YOUR ASSIGNMENT » Find the line containing "energy 0.9 J/m2" in the records below. Copy exactly that line and each one after it, ending at the line containing "0.74 per eV per atom", and nothing more.

ENTRIES SUPPLIED »
#####

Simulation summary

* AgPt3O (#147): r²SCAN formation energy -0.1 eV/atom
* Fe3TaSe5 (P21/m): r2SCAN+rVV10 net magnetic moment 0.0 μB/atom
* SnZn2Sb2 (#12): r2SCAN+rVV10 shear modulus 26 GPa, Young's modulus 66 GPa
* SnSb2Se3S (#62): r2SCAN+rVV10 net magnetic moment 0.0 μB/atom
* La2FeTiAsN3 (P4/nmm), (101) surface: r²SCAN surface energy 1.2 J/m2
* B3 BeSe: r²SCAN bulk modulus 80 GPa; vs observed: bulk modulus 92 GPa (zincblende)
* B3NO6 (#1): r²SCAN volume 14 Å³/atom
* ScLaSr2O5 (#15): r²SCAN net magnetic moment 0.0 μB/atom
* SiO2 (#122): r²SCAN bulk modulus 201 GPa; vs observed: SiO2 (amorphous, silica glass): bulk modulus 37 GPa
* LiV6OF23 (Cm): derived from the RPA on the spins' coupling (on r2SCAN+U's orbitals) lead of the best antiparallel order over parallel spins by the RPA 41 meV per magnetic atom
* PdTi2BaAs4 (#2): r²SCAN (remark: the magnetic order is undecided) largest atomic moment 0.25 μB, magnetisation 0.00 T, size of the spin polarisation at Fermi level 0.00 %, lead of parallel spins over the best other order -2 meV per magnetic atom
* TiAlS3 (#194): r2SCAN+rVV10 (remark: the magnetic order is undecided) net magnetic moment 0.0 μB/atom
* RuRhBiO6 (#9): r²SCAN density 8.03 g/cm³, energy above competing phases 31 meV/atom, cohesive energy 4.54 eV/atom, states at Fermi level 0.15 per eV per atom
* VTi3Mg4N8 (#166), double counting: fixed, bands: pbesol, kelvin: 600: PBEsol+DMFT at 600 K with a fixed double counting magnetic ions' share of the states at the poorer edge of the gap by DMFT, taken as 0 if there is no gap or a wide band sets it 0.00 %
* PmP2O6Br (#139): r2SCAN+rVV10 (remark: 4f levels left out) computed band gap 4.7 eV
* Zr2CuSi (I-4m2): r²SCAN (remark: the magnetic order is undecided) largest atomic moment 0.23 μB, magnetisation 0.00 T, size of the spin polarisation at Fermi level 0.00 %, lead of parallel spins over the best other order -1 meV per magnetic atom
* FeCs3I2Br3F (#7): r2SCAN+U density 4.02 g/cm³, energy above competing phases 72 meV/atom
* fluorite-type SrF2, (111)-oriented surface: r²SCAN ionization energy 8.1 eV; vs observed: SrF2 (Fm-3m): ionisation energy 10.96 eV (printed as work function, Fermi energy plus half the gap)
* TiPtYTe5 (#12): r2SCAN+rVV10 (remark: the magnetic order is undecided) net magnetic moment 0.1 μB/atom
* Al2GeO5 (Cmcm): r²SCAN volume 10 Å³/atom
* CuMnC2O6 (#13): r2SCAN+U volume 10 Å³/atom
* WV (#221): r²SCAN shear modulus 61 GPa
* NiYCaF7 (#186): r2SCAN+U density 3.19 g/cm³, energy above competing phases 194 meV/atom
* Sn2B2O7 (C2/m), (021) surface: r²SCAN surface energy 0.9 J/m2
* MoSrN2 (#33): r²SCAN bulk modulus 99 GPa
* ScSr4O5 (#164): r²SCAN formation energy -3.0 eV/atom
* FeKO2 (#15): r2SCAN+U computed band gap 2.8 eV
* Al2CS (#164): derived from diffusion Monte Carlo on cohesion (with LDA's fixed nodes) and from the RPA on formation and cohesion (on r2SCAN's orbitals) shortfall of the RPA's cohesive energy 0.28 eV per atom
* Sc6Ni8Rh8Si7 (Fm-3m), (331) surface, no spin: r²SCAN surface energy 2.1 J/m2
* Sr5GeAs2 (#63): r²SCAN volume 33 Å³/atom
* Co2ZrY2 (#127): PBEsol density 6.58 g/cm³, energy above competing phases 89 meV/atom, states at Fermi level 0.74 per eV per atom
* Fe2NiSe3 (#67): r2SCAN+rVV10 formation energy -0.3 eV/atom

#####

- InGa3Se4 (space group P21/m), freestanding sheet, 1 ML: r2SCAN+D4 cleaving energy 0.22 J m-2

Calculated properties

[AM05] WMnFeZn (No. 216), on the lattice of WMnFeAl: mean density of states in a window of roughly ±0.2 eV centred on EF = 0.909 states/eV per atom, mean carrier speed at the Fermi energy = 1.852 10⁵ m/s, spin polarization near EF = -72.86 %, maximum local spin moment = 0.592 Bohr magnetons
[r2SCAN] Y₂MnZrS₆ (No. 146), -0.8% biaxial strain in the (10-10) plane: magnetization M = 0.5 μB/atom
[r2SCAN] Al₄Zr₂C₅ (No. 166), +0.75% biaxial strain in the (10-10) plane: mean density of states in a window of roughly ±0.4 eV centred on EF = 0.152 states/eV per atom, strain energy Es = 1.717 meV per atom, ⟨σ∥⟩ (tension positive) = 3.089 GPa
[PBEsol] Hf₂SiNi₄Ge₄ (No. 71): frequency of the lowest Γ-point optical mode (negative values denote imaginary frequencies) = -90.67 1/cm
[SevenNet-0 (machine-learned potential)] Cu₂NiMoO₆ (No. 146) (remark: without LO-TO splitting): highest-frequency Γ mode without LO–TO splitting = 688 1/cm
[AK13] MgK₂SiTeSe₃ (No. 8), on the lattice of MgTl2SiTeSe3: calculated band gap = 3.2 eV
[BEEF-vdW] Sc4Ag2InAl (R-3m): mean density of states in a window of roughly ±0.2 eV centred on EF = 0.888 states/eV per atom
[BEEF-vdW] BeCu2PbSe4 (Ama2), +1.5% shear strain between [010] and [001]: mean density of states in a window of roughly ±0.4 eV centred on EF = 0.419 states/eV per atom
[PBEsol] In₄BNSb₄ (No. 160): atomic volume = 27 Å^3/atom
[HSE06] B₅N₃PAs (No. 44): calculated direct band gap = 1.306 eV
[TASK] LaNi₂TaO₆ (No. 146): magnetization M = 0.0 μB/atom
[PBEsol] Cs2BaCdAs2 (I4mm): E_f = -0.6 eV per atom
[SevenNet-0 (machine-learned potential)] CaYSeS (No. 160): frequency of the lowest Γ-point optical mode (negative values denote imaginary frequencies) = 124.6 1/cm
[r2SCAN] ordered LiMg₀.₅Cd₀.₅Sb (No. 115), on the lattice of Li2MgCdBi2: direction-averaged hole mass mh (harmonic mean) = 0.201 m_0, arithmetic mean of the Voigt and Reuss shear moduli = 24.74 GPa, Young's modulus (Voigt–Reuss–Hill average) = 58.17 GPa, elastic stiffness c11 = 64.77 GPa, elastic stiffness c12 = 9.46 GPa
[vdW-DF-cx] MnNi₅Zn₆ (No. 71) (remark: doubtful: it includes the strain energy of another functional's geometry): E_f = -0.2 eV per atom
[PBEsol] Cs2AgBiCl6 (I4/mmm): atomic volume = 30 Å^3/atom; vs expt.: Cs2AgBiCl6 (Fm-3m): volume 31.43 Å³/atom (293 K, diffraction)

#####

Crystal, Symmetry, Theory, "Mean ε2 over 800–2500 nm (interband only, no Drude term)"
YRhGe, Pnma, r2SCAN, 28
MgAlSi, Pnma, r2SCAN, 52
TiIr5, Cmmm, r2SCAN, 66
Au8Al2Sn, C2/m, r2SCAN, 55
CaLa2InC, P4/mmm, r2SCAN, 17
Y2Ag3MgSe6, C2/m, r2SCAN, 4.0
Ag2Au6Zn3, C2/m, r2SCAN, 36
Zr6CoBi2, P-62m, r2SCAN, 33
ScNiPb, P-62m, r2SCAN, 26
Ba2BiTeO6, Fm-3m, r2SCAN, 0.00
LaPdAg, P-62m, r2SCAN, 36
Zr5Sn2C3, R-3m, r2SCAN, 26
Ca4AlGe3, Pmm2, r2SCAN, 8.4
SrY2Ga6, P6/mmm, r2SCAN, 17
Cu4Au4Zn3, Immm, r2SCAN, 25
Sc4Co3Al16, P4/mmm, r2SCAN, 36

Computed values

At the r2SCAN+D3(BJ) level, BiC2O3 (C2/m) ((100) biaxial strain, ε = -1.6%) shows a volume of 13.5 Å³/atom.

#####

ANSWER FOR THE TASK »
* Sn2B2O7 (C2/m), (021) surface: r²SCAN surface energy 0.9 J/m2
* MoSrN2 (#33): r²SCAN bulk modulus 99 GPa
* ScSr4O5 (#164): r²SCAN formation energy -3.0 eV/atom
* FeKO2 (#15): r2SCAN+U computed band gap 2.8 eV
* Al2CS (#164): derived from diffusion Monte Carlo on cohesion (with LDA's fixed nodes) and from the RPA on formation and cohesion (on r2SCAN's orbitals) shortfall of the RPA's cohesive energy 0.28 eV per atom
* Sc6Ni8Rh8Si7 (Fm-3m), (331) surface, no spin: r²SCAN surface energy 2.1 J/m2
* Sr5GeAs2 (#63): r²SCAN volume 33 Å³/atom
* Co2ZrY2 (#127): PBEsol density 6.58 g/cm³, energy above competing phases 89 meV/atom, states at Fermi level 0.74 per eV per atom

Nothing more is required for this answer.